### Work order:
Using the Philippine Rabbit case summary below, explain in one or two sentences why Singson's Petition for Relief counted as late.

Philippine Rabbit Bus Lines, Inc. v. Arciaga
REITERATIONFacts
1. The Antecedents: Taurino Singson, a paying passenger of Philippine Rabbit Bus Lines, Inc., sustained serious injuries when the bus he was on crashed into an acacia tree. Singson filed a complaint for contractual tort, to which the bus company raised the defense of fortuitous event. The case experienced numerous postponements, and was eventually dismissed by the lower court due to the plaintiff's non-appearance at a scheduled trial. 2. Procedural History: Following the dismissal of his case, Singson's counsel filed a Petition for Relief 61 days after receiving notice of the dismissal, which was one day beyond the prescribed 60-day period. The lower court granted this petition, allowing Singson his day in court, and subsequently denied Philippine Rabbit's motion for reconsideration. Philippine Rabbit then filed a petition for certiorari and mandamus with preliminary injunction with the Court of Appeals, which was dismissed for insufficient allegations. This dismissal was also denied reconsideration by the Court of Appeals. 3. The Petition: Philippine Rabbit Bus Lines, Inc. filed a petition for review on certiorari with the Supreme Court, arguing that the Court of Appeals erred in not holding the 60-day period for a Petition for Relief as mandatory and non-extendible, in applying the rule of equity, and in holding that certiorari did not lie. The petitioner contended that Singson's Petition for Relief was filed late, and that equity cannot override express legal provisions, particularly when the period for such relief has lapsed.
Issue(s)
Whether the Court of Appeals erred in not holding that the 60-day period provided in Section 38 of the Rules of Court is mandatory and non-extendible. Whether the Court of Appeals erred in applying the rule of equity in the case at bar. Whether the Court of Appeals erred in holding that certiorari does not lie in the instant case.
Ruling
The petition is impressed with merit. The resolution of the Court of Appeals and the questioned Order of the lower court are reversed and set aside, and Civil Case No. 2539 is declared terminated.

### Data shown:

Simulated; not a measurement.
{"formula": "MgPd4P2", "space_group": "Cmmm", "property": "optical response and colour of a metal", "method": {"name": "r²SCAN", "program": "dft", "known_error": "In our tests on 21 metals, its reflectance near 633 nm missed the measured one by 4 percentage points in the median, but by 19 to 28 in copper, TiN and AuAl₂, and in an earlier test by 38 in VN."}, "notes": ["The spectrum is that of independent particles, without local fields or spin–orbit coupling. The free electrons' damping isn't calculated, but taken as 0.1 eV. The transitions between bands are smeared by 0.1 eV, and their lifetimes, which would smooth peaks and dips, are left out.", "A reflectance is a flat surface's at normal incidence, and the colour is that of its mirror reflection in daylight. They and ε are means over polarisations. The film is free-standing and has that mean ε, and the sunlight is AM1.5G. The sphere is far smaller than the wavelength, and a value for a range is a mean over photon energy.", "The lowest plasmon is taken as the first energy at which ε₁ rises through zero with an ε₂ under 2, or under 5 if that zero is sharp. The strongest peak of energy loss can lie far higher. Over 8 eV ε₁ often grazes zero, so the plasmon can be many eV wide, and another zero could have counted. Its energy hasn't been tested against measurement."], "values": {"unscreened_plasma_energy_of_free_electrons_eV": 3.92, "least_unscreened_plasma_energy_over_polarisations_eV": 3.38, "polarisation_of_plasmon_and_onset": "along c", "lowest_plasmon_eV": 15.9, "interband_onset_eV": null, "reflectance_percent": {"450 nm": 49, "550 nm": 48, "633 nm": 57, "650 nm": 58}, "permittivity_at_633_nm": {"ε1": -5.3, "ε2": 14}, "interband_ε2": {"0.5 eV": 39, "0.75 eV": 37, "1 eV": 42, "1.25 eV": 37, "1.5 eV": 24, "2 eV": 13, "3 eV": 11, "5 eV": 5.6}, "plasmonic_quality_−ε1/ε2_at_633_nm": 0.37, "colour_CIELAB": {"L*": 76, "a*": 5, "b*": 2, "C*": 5}, "sunlight_absorbed_by_an_opaque_piece_percent": 41, "daylight_through_a_10_nm_film_percent": 33, "width_of_hyperbolic_range_eV": 0.0, "absorption_of_a_small_sphere_in_water_um2_per_um3": {"400 to 700 nm": 20, "700 to 1350 nm": 5.1}, "mean_interband_ε2_from_800_to_2500_nm": 36}, "structure": {"cell": {"a": 4.15, "b": 12.418, "c": 4.202}, "sites": [["Mg", "2a", 0, 0, 0], ["Pd", "4i", 0, 0.336, 0], ["Pd", "4j", 0, 0.1698, 0.5], ["P", "4j", 0, 0.4136, 0.5]], "relaxed_in": "r²SCAN", "starting_structure": "a calculated one from the Alexandria database"}, "ground_state": {"method": "r²SCAN", "program": "dft", "energy_above_hull_meV_per_atom": 35, "magnetic_order": "none"}, "notes_on_the_results": {"notes": ["The free electrons' plasma energy is 3.92 eV (4.1 along a, 3.4 along b and 4.3 along c). The plasmon is given for light polarised along c, where the crystal conducts best. That polarisation's ε₁ first rises through zero at 2.13 eV, but with an ε₂ of 12 that is too damped to count as a plasmon. The lowest zero that is sharp, or has little loss, is the plasmon at 15.90 eV.", "For light polarised along c, the ε₂ of the transitions between bands is already over 1 at 0.3 eV, the lowest energy that is looked at, so no onset is given. A clear window, in which it stays under 1 just above the plasmon, is looked for only where the plasmon lies under 5 eV.", "At 633 nm, depending on the polarisation, it reflects 58% along a, 60% along b and 52% along c, a contrast of 8 points.", "The absorption of a small sphere of it in water has no strong, clear peak between 0.5 and 5 eV, but rises to 66 μm² per μm³ by 5 eV. The sphere's plasmon needs ε₁ near −3.5 and a small ε₂.", "From 4.04 eV to 5.23 eV, ε₁ is negative for one polarisation and positive for another, and that is the widest of several such stretches. But to count as hyperbolic it has to be larger in size than ε₂ in both, and no such range is 0.05 eV wide. Within that stretch it comes nearest at 4.28 eV, where ε is −0.34 + 5.8i along a, 1.4 + 5.9i along b and −1.5 + 6.0i along c."]}, "run_times": {"this_property": ["r²SCAN single point with independent-particle optics (7 atoms, 540 k-points, 270-point k-mesh for the optics, 102 bands, k·p interpolation between the k-points): 64 s on 4 vCPUs (AMD EPYC)."]}}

### Task response:
Singson's counsel filed it 61 days after receiving notice that the case had been dismissed. The prescribed period was 60 days, so the petition missed the deadline by one day.